Even when Andy and Laura are warning of the Valley Of Darkness (where your soul will be skinned alive!!), the mysteriousThe Pale Rider(who’s unearthly eyes are, of course, looking for them), or the treacherous Devil’s Road (which a dark crow watches over ominously from the old smoke stack), there is love (and a wry sense of humour) in abundance. In Travellin’ Man, a song co-written with Lachlan Bryan, the love addressed more directly, but tempered by the realities of life as an itinerant musician (realities that, fortunately for them, Andy and Laura manage to eschew in real life).

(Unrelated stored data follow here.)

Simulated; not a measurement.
{"formula": "BaYb2CuO5", "space_group": "Pnma", "property": "a calculation that gave no result", "of": "relaxed structure and ground state", "method": {"name": "r²SCAN", "program": "VASP 6.6.1", "in_general": "The crystal is relaxed with density functional theory in VASP, a plane-wave PAW code, using r²SCAN, a meta-GGA functional, with spin. DFT starts from a learned potential's guess (PET-MAD or PET-OMat) where that lies near the starting structure, and from the starting structure too where the guess goes far. A few collinear magnetic orders are tried wherever a moment survives, and the relaxation keeps the starting symmetry unless such an order lowers it. All this is at 0 K, for perfectly ordered crystals, without zero-point energy, spin–orbit coupling, a Hubbard U or long-range dispersion forces. VASP gives the energies, forces and stresses, and our own optimiser moves the atoms and the cell, with the stress corrected for the finite cutoff."}, "notes": ["Its times may leave out other runs that it had begun."], "structure": {"relaxed_in": null, "starting_structure": "a measured one from the Crystallography Open Database", "before_relaxation": {"space_group": "Pnma", "cell": {"a": 12.065, "b": 5.615, "c": 7.057}, "sites": [["Ba", "4c", 0.0952, 0.25, 0.0708], ["Yb", "4c", 0.2116, 0.25, 0.6176], ["Yb", "4c", 0.4262, 0.25, 0.8972], ["Cu", "4c", 0.3406, 0.25, 0.2874], ["O", "4c", 0.3989, 0.25, 0.5847], ["O", "8d", 0.0671, 0.5065, 0.6649], ["O", "8d", 0.2279, 0.0025, 0.3594]]}}, "notes_on_the_results": {"notes": ["It was stopped before it finished."]}, "run_times": {"this_calculation": ["The learned potential PET-MAD, first guess at the structure, which DFT may not use (36 atoms): 11 s on 4 vCPUs (Intel Xeon).", "VASP, r²SCAN single point, unfinished (36 atoms, 12 k-points, spin-polarised, light settings): 6.0 h on 4 vCPUs (AMD EPYC).", "Together these used 24 vCPU-hours."]}}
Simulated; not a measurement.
{"formula": "CaRh3B2", "space_group": "P6/mmm", "property": "electron–phonon coupling and superconductivity", "method": {"name": "Harmonic phonons and their coupling to the electrons by linear response in r²SCAN, without spin–orbit coupling, and then the isotropic Eliashberg equations, with an assumed μ* of 0.13, the conventional value (arXiv:cond-mat/9604124), which we take at the phonons' root mean square energy", "program": "dft", "known_error": "In our tests on 39 superconductors it gave 0.3 to 5.5 times the measured transition temperature, and typically 1.3 times, on 20 its λ was typically 1.5 times the value inferred from experiment, and a few metals that hardly superconduct, or don't, got transitions of up to 12 K."}, "notes": ["The mesh of phonons stands for a supercell 11 Å wide. The electrons' smearing of 0.4 eV, with which the phonons were calculated, can hide a weak charge-density wave. For the sums over the Fermi surface, the phonons and their coupling were interpolated onto a much denser mesh.", "A transition temperature of zero means that none was found down to 0.1 K."], "values": {"electron_phonon_coupling_lambda": 0.14, "lambda_by_the_element_that_moves": {"Ca": 0.02, "Rh": 0.08, "B": 0.04}, "three_lowest_branches_share_of_lambda_percent": 23, "most_strongly_coupled_share_of_the_zone_that_gives_half_of_lambda_percent": 34, "superconducting_temperature_K": 0.0, "superconducting_temperature_at_other_mu_star_K": {"0.10": 0, "0.16": 0}, "superconducting_temperature_anisotropic_K": 0.0, "sommerfeld_coefficient_with_phonon_enhancement_mJ_per_K2_per_mol_of_formula_units": 2.7, "states_of_both_spins_at_fermi_level_per_eV_per_atom": 0.17, "plasma_energy_eV": 3.8, "root_mean_square_fermi_speed_1e6_m_per_s": 0.65, "coupling_weighted_logarithmic_mean_phonon_energy_meV": 26, "coupling_weighted_root_mean_square_phonon_energy_meV": 39, "lambda_times_mean_square_phonon_energy_meV2": 210, "phonon_energy_below_which_half_of_lambda_lies_meV": 21, "highest_phonon_energy_meV": 85}, "structure": {"cell": {"a": 5.56, "c": 2.914}, "sites": [["Ca", "1a", 0, 0, 0], ["Rh", "3g", 0.5, 0, 0.5], ["B", "2c", "1/3", "2/3", 0]], "relaxed_in": "r²SCAN", "starting_structure": "a measured one from the Crystallography Open Database"}, "ground_state": {"method": "r²SCAN", "program": "dft", "energy_above_hull_meV_per_atom": 0, "magnetic_order": "none"}, "notes_on_the_results": {"notes": ["With an eighth of the points on the mesh for the Fermi surface, λ comes out 4% higher. The density of states on the mesh for the Fermi surface is 4% above the converged one, so λ is probably about as much too high. The figure that is given for the states at the Fermi level is the converged one, and not the mesh's. The phonons' own mesh wasn't refined."]}, "run_times": {"this_property": ["r²SCAN single point, 2 runs (6 atoms): 5 s (128 k-points) and 10 s (1,377 k-points) on 4 vCPUs (AMD EPYC).", "r²SCAN relaxation (6 atoms, 637 k-points, 3 steps): 8 s on 4 vCPUs (AMD EPYC).", "r²SCAN DFPT electron–phonon coupling with its ground state, Boltzmann resistivity and Eliashberg equations (6 atoms, 432 k-points, 16-point q-mesh, 8,192-point fine k- and q-mesh): 25 min on 16 vCPUs (AMD EPYC).", "Together these used 6.6 vCPU-hours."]}}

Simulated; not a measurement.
{"formula": "ScCo6Si4", "space_group": "P-6m2", "property": "magnetic moments under pressure", "method": {"name": "r²SCAN, from cells of slightly less and more volume with the shape and atoms relaxed, at 0 K", "program": "dft", "known_error": "In our tests of r²SCAN on three strongly magnetic metals, the net moment's fall with pressure was within 12% of the measured one in two of them, but three times too small in YFe₂, and in 29 crystals whose d ln m/d ln V was 1 or more, another meta-GGA found no magnetic order in half, and typically differed by a factor of two in the rest."}, "notes": ["The remaining notes are on the crystal's structure and ground state.", "r²SCAN can give a metal moments that are too large, or that the real one lacks, and can choose the wrong order."], "caution": "Some of these results are doubtful; see the notes after them.", "structure": {"cell": {"a": 6.505, "c": 3.519}, "sites": [["Sc", "1a", 0, 0, 0], ["Co", "3j", 0.5345, 0.4655, 0], ["Co", "3k", 0.2036, 0.7964, 0.5], ["Si", "1c", "1/3", "2/3", 0], ["Si", "3k", 0.8034, 0.1966, 0.5]], "relaxed_in": "r²SCAN", "starting_structure": "a guess, made by putting other elements into another crystal's structure, and relaxing or resizing it with learned potentials"}, "values": {"log_moment_slope_with_log_volume": 7.68, "hydrostatic_bulk_modulus_GPa": 196}, "ground_state": {"method": "r²SCAN", "program": "dft", "energy_above_hull_meV_per_atom": 0, "magnetic_order": "ferrimagnetic"}, "notes_on_the_results": {"notes": ["With 2% less and more volume (steps of 0.02 in ln V), and the shape and atoms relaxed, in the same magnetic order, the pressure changes by +4.12 and −3.73 GPa, which is a bulk modulus of 196 GPa. Each 1% of volume changes a by 0.34% and c by 0.32%.", "The integral of the spin density's size, which is 0.27 μB per atom, changes by −15.22% when squeezed and by +15.50% when stretched, so d ln m/d ln V is 7.68. The net moment changes by −0.085 and +0.102 μB per formula unit.", "Its elastic constants didn't settle whether the structure is mechanically stable, and these results are for it with its symmetry kept."]}, "run_times": {"this_property": ["r²SCAN relaxation in a fixed cell, 6 runs (22 atoms, 384 k-points, spin-polarised): from 89 s (2 steps) to 2.9 min (3 steps) on 16 vCPUs (AMD EPYC), summing to 14 min."]}}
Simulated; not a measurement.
{"formula": "Ba3Cu2Al9", "space_group": "Immm", "property": "electric field gradients and quadrupole couplings", "method": {"name": "r²SCAN", "program": "dft", "known_error": "In our tests on 74 crystals, 83 quadrupole couplings of various elements lay typically 10% from the measured ones, and within 25% four times in five, though small ones can be far off."}, "notes": ["The gradients are for atoms at rest. Vzz is the tensor's principal value of largest size. A coupling is the size of eQVzz/h, for the isotope's tabulated quadrupole moment Q (Stone, IAEA, INDC(NDS)-0833, 2021). A site's number counts its element's sites in the structure's order."], "caution": "Some of these results are doubtful; see the notes after them.", "structure": {"cell": {"a": 4.318, "b": 12.033, "c": 12.625}, "sites": [["Ba", "2a", 0, 0, 0], ["Ba", "4i", 0, 0, 0.2916], ["Cu", "4h", 0, 0.2131, 0.5], ["Al", "2d", 0.5, 0, 0.5], ["Al", "8l", 0, 0.303, 0.1061], ["Al", "8l", 0, 0.3051, 0.3193]], "relaxed_in": "r²SCAN", "starting_structure": "a calculated one from the Alexandria database"}, "values": {"sites": {"Ba1": {"Vzz_1e21_V_per_m2": 10.1, "asymmetry": 0.74, "isotope": "137Ba", "quadrupole_coupling_size_MHz": 57.8, "highest_NQR_line_MHz": 31.4}, "Ba2": {"Vzz_1e21_V_per_m2": 10.4, "asymmetry": 0.23, "isotope": "137Ba", "quadrupole_coupling_size_MHz": 59.4, "highest_NQR_line_MHz": 30.0}, "Cu": {"Vzz_1e21_V_per_m2": 0.32, "asymmetry": 0.71, "Vzz_axis": "along b", "isotope": "63Cu", "quadrupole_coupling_size_MHz": 1.73, "highest_NQR_line_MHz": 0.933}, "Al1": {"Vzz_1e21_V_per_m2": -3.2, "asymmetry": 0.65, "isotope": "27Al", "quadrupole_coupling_size_MHz": 11.4, "highest_NQR_line_MHz": 3.18}, "Al2": {"Vzz_1e21_V_per_m2": 1.43, "asymmetry": 0.83, "isotope": "27Al", "quadrupole_coupling_size_MHz": 5.05, "highest_NQR_line_MHz": 1.37}, "Al3": {"Vzz_1e21_V_per_m2": -1.83, "asymmetry": 0.21, "isotope": "27Al", "quadrupole_coupling_size_MHz": 6.49, "highest_NQR_line_MHz": 1.93}}}, "ground_state": {"method": "r²SCAN", "program": "dft", "energy_above_hull_meV_per_atom": 96, "magnetic_order": "none"}, "notes_on_the_results": {"notes": ["At Cu, a coarser mesh of k-points changes the gradient by 19%.", "By Löwdin's projections, Cu's d orbitals hold 9.71 electrons, and dxy + dx²−y² − (dxz + dyz)/2 − dz² is −0.10, with z along the axis of Vzz. These counts move charge from anions to cations, so they compare only between sites with like neighbours, and to about 0.03 electron. A positive imbalance makes Vzz more positive, but uneven p orbitals, which aren't counted, often outweigh it.", "At Ba1, Ba2, Al1, Al2 and Al3, a coarser mesh of k-points may change the gradient by up to a quarter, or by 0.04 × 10²¹ V/m² where it is small.", "Where the asymmetry is near 1, Vzz's sign and axis say little."]}, "run_times": {"this_property": ["r²SCAN single point with electric field gradients, 2 runs (14 atoms): 18 s (288 k-points) and 20 s (576 k-points) on 16 vCPUs (Intel Xeon).", "r²SCAN single point (14 atoms, 288 k-points): 13 s on 16 vCPUs (Intel Xeon).", "Together these used 14 vCPU-minutes."]}}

So what does this all mean for we the listeners and the viewers (or perhaps the voyeurs is more apt in this case)? The answer is integrity – there’s an inherent truthfulness, perhaps even a righteousness, in every recording and performance by The Weeping Willows. They themselves can’t help it – for when music is born of love it is unflinchingly honest – even if the words are entirely fictional. This integrity is the reason The Willows can play almost every week of the year, often three or four times, winning over new fans and loyal friends wherever they go. It’s the reason they turn up on more festival bills than just about any other local act, and it’s the reason they end up opening for the likes of Bill Chambers, Shane Nicholson and even songwriting legend Iris Dement.

Darkness may be at the heart of The Weeping Willows’ new record, but there is love at the core – and with that love comes a sincerity and artfulness that listeners will cherish for a long time to come.